I wasn't saying anything to annoy you and the statement "you don't make them (special-alloy precision-engineered blades) in your shed" is neither a dig at you nor untrue.

--= Excogitate =-- (author)  lemonie4 years ago
Negativity, despite it's debatable truth (which is subjective and limited to a finite experience) still gets at most people. I understand that I was stern, but it just looks like hole-poking from my vantage.

Never took it as a personal 'dig' but merely a half truth. The half-glass-empty truth that seems to prevail in your comments. That is what bothers me. I haven't met many folks that aren't bothered by such remarks.

I'm just an advocate of the glass-half-full perspective when it isn't getting it's due attention. Balance is key to the success of anything including statements.
I admire your view on life, but my comment to Rahdzhillaxxx was "matter of fact", balance I welcome it is valuable.

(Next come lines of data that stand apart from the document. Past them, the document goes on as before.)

Relaxed surfaces of Sc2MgN (P63/mmc)

Miller indices refer to the conventional cell with roughly a = 3.2 Å, c = 15.6 Å. A slab's termination, or an adsorbate's site, needn't be the most stable one. Unless it was free, the lattice is the bulk crystal's, which may come from another functional.

A (10-18) slab (14 Mg, 14 N and 28 Sc atoms), relaxed in PBEsol with the first 26 atoms held:
56
Lattice="3.2034 0 0 0 27.1869 0 0 0 28.2527" pbc="T T F"
Mg 0 5.292 11.723
Sc 0 9.892 11.819
Sc 1.602 27.125 12.161
N 1.602 11.334 12.257
N 1.602 24.928 12.257
Sc 1.602 22.73 12.353
Sc 0 12.777 12.695
Mg 0 17.376 12.791
Mg 1.602 3.028 13.325
Sc 1.602 7.627 13.422
Sc 0 24.86 13.763
N 0 9.07 13.859
N 0 22.663 13.859
Sc 0 20.466 13.956
Sc 1.602 10.512 14.297
Mg 1.602 15.111 14.393
Mg 0 0.763 14.928
Sc 0 5.362 15.024
Sc 1.602 22.596 15.365
N 1.602 6.805 15.462
N 1.602 20.398 15.462
Sc 1.602 18.201 15.558
Sc 0 8.247 15.899
Mg 0 12.847 15.996
Mg 1.602 25.685 16.53
Sc 1.602 3.098 16.626
Sc 0 2.242 7.566
N 0 4.16 7.649
Sc 1.602 4.539 8.735
N 1.602 2.182 9.05
Sc 1.602 0.006 9.162
Mg 1.602 7.637 10.189
Sc 1.602 12.122 10.262
Sc 0 2.183 10.562
N 0 13.6 10.639
N 0 0.003 10.675
Sc 0 24.97 10.734
Sc 1.602 14.933 11.097
Mg 1.602 19.578 11.369
N 0 4.526 17.046
Sc 0 20.347 16.961
N 0 18.157 17.062
Sc 0 16.011 17.159
Sc 1.602 5.978 17.515
Mg 1.602 10.561 17.555
Mg 0 23.517 18.034
Sc 0 0.786 18.171
Sc 1.602 18.177 18.54
N 1.602 2.232 18.639
Sc 0 3.66 19.097
Mg 0 8.276 19.176
Mg 1.602 21.376 19.508
Sc 1.602 25.808 19.788
N 0 27.141 20.237
Sc 1.602 1.422 20.621
Mg 1.602 5.924 20.66

A (10-14) slab (10 Mg, 10 N and 20 Sc atoms), relaxed in PBEsol with the first 18 atoms held:
40
Lattice="3.2034 0 0 0 19.2279 0 0 0 28.4253" pbc="T T F"
Sc 0 2.047 11.913
Mg 0 5.348 11.981
N 0 0.008 12.736
N 0 9.622 12.736
Sc 1.602 11.128 12.668
Sc 1.602 8.116 12.804
Mg 0 13.895 13.492
Sc 0 17.196 13.56
Sc 1.602 0.446 14.179
Mg 1.602 3.747 14.247
Sc 0 9.526 14.934
N 1.602 8.021 15.002
N 1.602 17.635 15.002
Sc 0 6.515 15.07
Mg 1.602 12.294 15.757
Sc 1.602 15.595 15.825
Sc 0 18.073 16.444
Mg 0 2.146 16.512
Mg 0 8.612 7.639
Sc 1.602 11.389 8.319
N 0 12.919 8.262
Sc 1.602 14.307 8.27
Mg 0 17.136 8.995
Sc 0 1.114 9.193
Mg 1.602 6.941 9.749
N 1.602 1.561 10.438
Sc 0 9.736 10.51
N 1.602 11.245 10.496
Sc 0 12.761 10.469
Mg 1.602 15.48 11.233
Sc 1.602 18.761 11.306
Sc 1.602 7.906 17.181
Sc 1.602 4.986 17.263
N 0 6.378 17.264
N 0 16.036 17.25
Mg 0 10.669 17.87
Sc 0 14.008 18.09
Sc 1.602 16.525 18.704
N 1.602 14.473 19.542
Sc 0 14.927 20.8

A (10-15) slab (10 Mg, 10 N and 20 Sc atoms), relaxed in PBEsol with the first 22 atoms held:
40
Lattice="3.2034 0 0 1.6017 20.9518 0 0 0 29.0295" pbc="T T F"
N 1.602 19.49 11.782
Mg 1.602 14.099 11.955
Sc 1.602 17.373 12.38
Sc 1.602 6.591 12.726
N 3.203 8.095 12.821
Sc 1.602 9.6 12.916
Sc 3.203 19.77 13.263
Mg 1.602 2.092 13.688
N 3.203 17.653 13.861
Mg 3.203 12.262 14.034
Sc 3.203 15.536 14.459
Sc 3.203 4.754 14.805
N 1.602 6.259 14.9
Sc 3.203 7.763 14.995
Sc 1.602 17.933 15.342
Mg 3.203 0.255 15.767
N 1.602 15.816 15.94
Mg 1.602 10.425 16.113
Sc 1.602 13.7 16.538
Sc 1.602 2.918 16.884
N 3.203 4.422 16.98
Sc 1.602 5.926 17.075
Mg 3.203 7.649 7.65
Sc 1.602 10.342 8.624
N 3.203 11.869 8.734
Sc 1.602 13.249 8.893
Mg 1.602 5.765 9.576
Mg 3.203 16.001 9.914
Sc 3.203 19.176 10.471
Sc 3.203 8.456 10.622
N 1.602 9.96 10.773
Sc 3.203 11.469 10.911
Mg 3.203 3.961 11.643
Sc 3.203 16.115 17.423
Mg 3.203 8.601 18.044
N 3.203 13.998 17.989
Sc 3.203 11.897 18.626
Sc 1.602 14.341 19.487
N 1.602 12.212 20.118
Sc 3.203 12.537 21.418

A (10-18) slab (14 Mg, 14 N and 28 Sc atoms), relaxed in PBEsol:
56
Lattice="3.2034 0 0 0 27.1869 0 0 0 25.5822" pbc="T T F"
Mg 0 5.444 7.632
Sc 0 9.988 7.694
Sc 1.602 26.822 7.849
N 1.602 11.452 8.095
Sc 1.602 22.817 8.097
N 1.602 24.885 8.241
Sc 0 12.785 8.55
Mg 0 16.942 8.77
Mg 1.602 3.016 8.999
Sc 1.602 7.725 9.195
Sc 0 20.387 9.549
N 0 22.641 9.521
Sc 0 24.853 9.591
N 0 9.142 9.663
Sc 1.602 10.588 10.15
Mg 1.602 14.935 10.418
Mg 0 0.763 10.545
Sc 0 5.384 10.758
N 1.602 20.32 11.061
Sc 1.602 22.493 11.052
N 1.602 6.825 11.227
Sc 1.602 18.131 11.273
Sc 0 8.262 11.682
Mg 0 12.788 11.894
Mg 1.602 25.735 12.227
Sc 1.602 3.095 12.321
Sc 0 20.308 12.585
N 0 4.54 12.791
N 0 18.134 12.791
Sc 0 15.959 12.997
Sc 1.602 5.985 13.261
Mg 1.602 10.532 13.355
Mg 0 23.479 13.688
Sc 0 0.818 13.9
Sc 1.602 18.136 14.309
N 1.602 2.255 14.355
Sc 1.602 13.775 14.53
N 1.602 15.947 14.521
Sc 0 3.697 14.824
Mg 0 8.318 15.037
Mg 1.602 21.333 15.164
Sc 1.602 25.679 15.432
N 0 27.125 15.919
Sc 0 11.414 15.991
Sc 0 15.88 16.034
N 0 13.627 16.062
Sc 1.602 1.355 16.388
Mg 1.602 6.064 16.583
Mg 0 19.325 16.812
Sc 0 23.482 17.032
N 1.602 11.383 17.341
Sc 1.602 13.45 17.486
N 1.602 24.816 17.487
Sc 1.602 9.445 17.733
Sc 0 26.279 17.888
Mg 0 3.637 17.95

--= Excogitate =-- (author)  lemonie4 years ago
I think it's plain to anyone that passive-aggressive politics riddles your comments. The world needs people that are up front, not cowards. You have proverbial skill, but sadly lack valuable character. I've seen it in this thread and others you've posted on. Balance is something that you don't understand because the root of the matter stems from your view of what constitutes an instructable. I find it hard to believe you've changed so quickly... You'll say whatever you can to justify to yourself that your vantage is the only right way. True sign of a sociopath. I think it may surprise you, or perhaps you may find a new sense of pride now knowing your identity among the rest of society.
You're coming off as very belligerent and nasty. Ad hominems are Not Nice and weaken confidence in your primary arguments anyway. Also, while we're on the subject, in addition to no fewer than six ad hominems, I count at least two grammatical errors, at least one non sequitur, a redundant statement, and a sentence fragment in your comment. Not a sterling example of powerful prose.
Well, I'm glad everyone that initializes such conversations in a provocative manner can call me belligerent. Is that not the same if not worse for simply starting it? Most people call it 'trolling'. And about grammar; if you can understand what I say its good enough for me. The whole purpose of language is to convey something and I did. Is there anything regarding jet engines? Thanks. "The argumentum ad hominem is not always fallacious, for in some instances questions of personal conduct, character, motives, etc., are legitimate and relevant to the issue." -Wikipedia

Hmm yes, I'm not bothered by being labeled as a sociopath.
Please consider that you've never met me and plain-text communications are wide-open to interpretation.
(Why did you pick that up after >5 months rather than ignore it?)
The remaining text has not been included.